Copy each line containing the word "ordered" from the records that follow, please.

*** Supplied material ***

Simulation summary

compound  space group  method  remark  result  lab value
ordered AlAs0.5Sb0.5  P-4m2, No. 115  LDA  -  C33 98.11 GPa; C44 46.48 GPa; Poisson's ratio (Hill) 0.259; HV (empirical estimate) 5.557 GPa; isotropic aggregate VP 5.241 km/s; polycrystalline transverse sound velocity 2.988 km/s  -
ScCu2InO4  P-3m1, No. 164  PBE  -  C33 332.7 GPa; C44 19.94 GPa; Poisson's ratio (Hill) 0.354; isotropic aggregate VP 5.852 km/s; polycrystalline transverse sound velocity 2.781 km/s; θD from the mean sound velocity 390.1 K  -
hexagonal La2O3  P-3m1  PBE  -  C33 129.5 GPa; C44 56.31 GPa; Poisson's ratio (Hill) 0.355; isotropic aggregate VP 5.006 km/s; polycrystalline transverse sound velocity 2.376 km/s; θD from the mean sound velocity 311.9 K  Debye temperature 433 K
Cu2GaScO4  P-3m1, No. 164  PBEsol  -  C33 440.6 GPa; C44 22.89 GPa  -
1T-tin(IV) selenide  P-3m1, No. 164  PBE+D3(BJ)  -  C33 30.97 GPa; C44 10.76 GPa; Poisson's ratio (Hill) 0.260  -
InGaAl2N4  P-4m2, No. 115  PBE  -  C33 236.8 GPa; C44 125.5 GPa; Poisson's ratio (Hill) 0.269; HV (empirical estimate) 13.86 GPa; isotropic aggregate VP 7.589 km/s; polycrystalline transverse sound velocity 4.268 km/s  -
sodium yttrium tetrafluoride  R-3m, No. 166  PBE  -  C33 60.87 GPa; C44 24.00 GPa; Poisson's ratio (Hill) 0.258; isotropic aggregate VP 4.912 km/s; polycrystalline transverse sound velocity 2.805 km/s; θD from the mean sound velocity 382.2 K  -
La2Sb  I4/mmm, No. 139  r²SCAN  -  C33 111.4 GPa; C44 28.47 GPa; Poisson's ratio (Hill) 0.252; isotropic aggregate VP 3.811 km/s; polycrystalline transverse sound velocity 2.194 km/s; θD from the mean sound velocity 226.1 K  -
tetragonal lead titanium oxide  -  SCAN  doubtful: it relaxed to a cell whose proportions differ from the given one's by over 8%  C33 58.00 GPa; C44 59.73 GPa; Poisson's ratio (Hill) 0.252; isotropic aggregate VP 4.418 km/s; polycrystalline transverse sound velocity 2.544 km/s; θD from the mean sound velocity 360.0 K  C33 70 GPa (single crystal, Brillouin scattering), C44 69 GPa (tetragonal), Poisson's ratio 0.2 (tetragonal perovskite), Debye temperature 337 K (polycrystal, calorimetric, specific heat)
K2Na2OI2  I4/mmm, No. 139  PBEsol  -  C33 43.50 GPa; C44 5.17 GPa; Poisson's ratio (Hill) 0.303; isotropic aggregate VP 3.023 km/s; polycrystalline transverse sound velocity 1.606 km/s; θD from the mean sound velocity 171.5 K  -
Li2ClF  P4/mmm, No. 123  PBE  -  C33 79.74 GPa; C44 29.44 GPa; Poisson's ratio (Hill) 0.235; isotropic aggregate VP 5.972 km/s; polycrystalline transverse sound velocity 3.512 km/s; θD from the mean sound velocity 490.4 K  -
ordered In0.5Al0.5N  P3m1, No. 156  LDA  -  C33 344.2 GPa; C44 62.14 GPa  -
indium(II) sulfide  P6_3/mmc, No. 194  PBE+D3(BJ)  -  C33 37.33 GPa; C44 9.90 GPa; Poisson's ratio (Hill) 0.270  -
GeCr2SiTe6  R3, No. 146  rVV10  -  C33 32.27 GPa; C44 9.07 GPa; largest local magnetic moment (spin contribution) 2.998 μ_B; Poisson's ratio (Hill) 0.269  -
Al3NAs2  I-4m2, No. 119  PBEsol  -  C33 109.9 GPa; C44 52.92 GPa; Poisson's ratio (Hill) 0.290; HV (empirical estimate) 7.021 GPa; isotropic aggregate VP 6.403 km/s; polycrystalline transverse sound velocity 3.485 km/s  -
boron monophosphide  P6_3/mmc, No. 194  GFN1-xTB (tight binding)  -  C33 23.46 GPa; C44 2.50 GPa; Poisson's ratio (Hill) 0.282  BP (F-43m): Poisson's ratio 0.19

*** End of Supplied material ***

▶ _Expected answer_:
ordered AlAs0.5Sb0.5  P-4m2, No. 115  LDA  -  C33 98.11 GPa; C44 46.48 GPa; Poisson's ratio (Hill) 0.259; HV (empirical estimate) 5.557 GPa; isotropic aggregate VP 5.241 km/s; polycrystalline transverse sound velocity 2.988 km/s  -
ordered In0.5Al0.5N  P3m1, No. 156  LDA  -  C33 344.2 GPa; C44 62.14 GPa  -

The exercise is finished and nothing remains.